6. What are the best ski areas in Colorado?
Deciding on the best place to ski in Colorado is a big task – there are a whopping 32 hills to choose from. Aspen, Vail, and Breckenridge are by far the most famous, but Keystone, Telluride, and Steamboat aren’t far behind. All of them offer unparalleled terrain, but iconic resorts come with big crowds and high price tags. If that doesn’t sound like your idea of a dream ski trip, try a local favorite like Winter Park, Arapahoe Basin, or Crested Butte instead.
7. What national parks are in Colorado?
Colorado has four national parks – Rocky Mountain, Black Canyon of the Gunnison, Great Sand Dunes, and Mesa Verde. Rocky Mountain is by far the biggest, most popular, and most accessible, at just an hour and a half from Denver. It has over 350 miles of trails, is home to the highest paved road in the country, and has tons of spots for kayaking, cycling, whitewater rafting, horseback riding, and more. Black Canyon of the Gunnison, on the other hand, is one of the least visited national parks in the country. Most visitors drive, camp, and hike along the rim, although experienced backpackers can obtain a wilderness permit to explore the inner canyon. In Great Sand Dunes, you’ll seriously question whether you’re in the U.S. or the Sahara. The main things to do in the park are to climb up the sand dunes and hike, sled, or sandboard back down. Backcountry permits are also available for hiking and camping among the dunes. Mesa Verde exists primarily to protect the 5,000 Pueblo archeological sites in the area, which are among the best-preserved in the country. Scenic drives and hiking trails pass by cliff dwellings and other archeological sites, some of which can be visited on a guided tour, and the park also has its own museum.

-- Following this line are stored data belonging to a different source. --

DFT results

1. a-InZnO (In:Zn = 2:1), Zn atom (neighbours O at 1.97, 1.97, 1.98, 2.17 and 2.27 Å; nearest metal Zn at 2.99 Å; 2.39 Å from the defect) at interstitial H (charge 0; as H on metal; nearest metals Zn at 1.7 Å, Zn at 2.4 Å, In at 2.8 Å, In at 3.1 Å and Zn at 3.2 Å): LAK on r2SCAN geometries (remark: a learned potential made the glass; the structure isn't a minimum in HSE06; the isotropic part lacks core polarization; this form is never the stable one in HSE06) zinc-67 isotropic hyperfine constant -12.6 MHz, smallest-magnitude ⁶⁷Zn A-tensor principal component -11.6 MHz, ⁶⁷Zn hyperfine tensor eigenvalue of second-largest magnitude -12.9 MHz, principal ⁶⁷Zn HFCC (largest in magnitude) -13.2 MHz
2. dehydrated amorphous SiO₂ surface exposing strained silicon atoms and bearing 1.4 free OH groups per square nanometer, C atom (bonded to 3 H and N; one of 3 alike) of intact adsorbed NMe3, coverage 0.69 per nm²: r2SCAN ΔSCF on r2SCAN+rVV10 geometries (remark: not checked against measurements; one small patch, and a learned potential made the glass; the surface is metastable, as it has a lower form) core-level C 1s binding-energy shift (relative to C bonded to 3 H and N in gaseous NMe3) 1.10 eV, initial-state part of the C 1s shift (relative to C bonded to 3 H and N in gaseous NMe3) 1.90 eV, final-state (screening) part of the C 1s shift (relative to C bonded to 3 H and N in gaseous NMe3) -0.80 eV
3. gas-phase reaction GeMe3(NiPr2) → GeHMe3 + iPrN=CMe2: PBE0-D3(BJ) (remark: not checked against measurements) ΔH(298 K) of reaction 71.9 kJ/mol, reaction entropy at a temperature of 298 K and a pressure of 1 bar 192 J/(mol K)
4. NH on Ir(111) precovered with 0.25 ML O in fcc sites, (2×2) cell, coverage 0.98 per nm², intact: r2SCAN+rVV10 minimum N-Ir distance between adsorbate N and surface Ir 1.99 Å, largest N-H bond length change, adsorbed minus free molecule -0.022 Å
5. aqueous-phase ligand exchange equilibrium [Ru(NH₃)(H₂O)₅]³⁺ + NH₃ ⇄ [Ru(NH₃)₂(H₂O)₄]³⁺ + H₂O: PBE0-D3(BJ)/SMD//B3LYP-D4 with no outer waters (remark: the same calculation in ωB97M-V/SMD missed its lab check; the method's mean absolute error on like measurements is 8.8 log units) decadic logarithm of the complexation constant at 25 °C 12.5
6. cubic BN, H at the N position (H_N), charge +2, no free-carrier scattering: HSE06 (partly with r2SCAN force constants) + T-matrix and Boltzmann transport (remark: the same calculation in r2SCAN missed its lab check on dopants that give free carriers; the defect's scattering is probably a little low; from a small supercell, whose images affect the defect strongly; rough, as a distortion around the defect is nearly unstable) lattice thermal conductivity at 300 K for a defect concentration of 1 × 10¹⁷ cm⁻³ 902 W/mK, 300 K lattice thermal conductivity at a defect density of 1E18 cm-3 879 W/mK, phononic thermal conductivity at 300 K with 1 × 10¹⁹ defects per cubic centimetre 726 W/mK, κL at 300 K with 1 × 10²⁰ defects/cm³ 376 W/mK, κL at 300 K with 1 × 10²¹ defects/cm³ 132 W/mK
7. surface reaction SiHCl(a) → SiH(a) + Cl(a) on the Si termination of hexagonal MoSi₂(101̄1): rev-vdW-DF2 (remark: this method missed its lab check; the saddle has no imaginary mode on a rigid slab; the surface itself rearranges) ETS − EIS, with the adsorbed reactant as initial state 0.11 eV
8. otherwise Cl-covered Si(001)-2×1, reaction SnCl2(g) → SnCl2* (addition to dangling bonds; the Sn atom bridges the two sites) at the two atoms of one dimer (bare Si and bare Si), 2.36 nm² cell: r2SCAN+rVV10 change in the cell's outward dipole (with the products adsorbed, from the surface before the step) -0.21 e Å
9. a free-standing (110) film of 8 cation layers cut from polar orthorhombic (Pca21) Hf0.5Zr0.5O2, polar axis c, Hf and Zr in alternate planes, at -3% biaxial strain, bare: r2SCAN+rVV10 (remark: not checked against measurements; it may have no barrier to the lower form; only metastable) mean cation–anion bond length in cation layer 1 (numbered from the surface, average of the two faces) 2.054 Å, mean cation–anion bond length in cation layer 2 (numbered from the surface, average of the two faces) 2.108 Å, mean cation–anion bond length in cation layer 3 (numbered from the surface, average of the two faces) 2.114 Å, mean cation–anion bond length in cation layer 4 (numbered from the surface, average of the two faces) 2.115 Å
10. Ti(NMe2)4 adsorbed on a free monolayer of MoS2, with one top S in 16 missing, coverage 0.72 per nm², intact: HSE06-D3//r2SCAN+rVV10 (remark: not checked against measurements; the gap nearly closes, so it's sensitive to the cell and method) Ead (negative values indicate attraction to the surface) -1.08 eV
11. low-density a-InGaZnO₄ (ρ = 4.75 g/cm³), Ga atom (bonded to 4 O; 3.69 Å from the defect) at an O vacancy holding two H (charge 0; as two H on metals; the missing O was bonded to 2 In and 1 Zn; nearest metals In at 2.1 Å, In at 2.5 Å, Zn at 2.5 Å, Zn at 2.6 Å and Zn at 3.7 Å): LAK on r2SCAN geometries (remark: such values missed their lab check; a learned potential made the glass) ⁷¹Ga quadrupole coupling C_Q (eQV_zz/h) 10.0 MHz
12. ZrN (Fm3̄m, #225), zinc impurity atoms dissolved, rich limits set by the pure elements or spontaneous vacancies, ignoring other compounds: optB86b-vdW on r2SCAN geometries (remark: not checked against measurements) equilibrium Ea for interstitial diffusion from the ground-state site, Zr-rich 6.79 eV, equilibrium Ea for interstitial diffusion from the ground-state site, N-rich 9.17 eV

8. What are the best breweries in Colorado?
With over 400 breweries, the Colorado beer scene is nearly unmatched. It’s nearly impossible to choose the best breweries in the state, but really, you can’t go wrong. In the Denver area, some of the best options include Denver Beer Co., Bierstadt Lagerhaus, Dry Dock in Aurora, Cannonball Creek in Golden, and 4 Noses in Broomfield. But the rest of the state has just as much craft beer enthusiasm. Broken Compass in Breckinridge, Odd13 in Lafayette, and Ska in Durango are all breweries worth seeking out.
9. What kinds of wildlife does Colorado have?
Colorado is one of the best states for spotting wildlife. Some of the most memorable animals you could see on your trip include bighorn sheep, mountain goats, bison, elk, moose, antelope, and black bears. If you’re lucky, you could spot a bald eagle or wild horses. But it’s important to be smart about wildlife viewing. Do not approach any wild animals, and lock up all your food and scented items if you’re camping.
10. How can I save money when visiting Colorado?
Accommodation is one of the biggest expenses on most trips, so take some time to price out different options. Camping part of the time, choosing a vacation rental instead of a hotel, or staying away from the tourist areas will cut down on expenses as well. You can also plan to pick up groceries and prepare some of your own food instead of eating out all the time, which will make a big dent. Prices in most places will be lower in the off-season and consider going to the more touristy places during the week, which will usually be cheaper than the weekends. Colorado ski trips tend to be particularly pricey, but you can save by heading to a less touristy ski area and choosing accommodations away from the hill.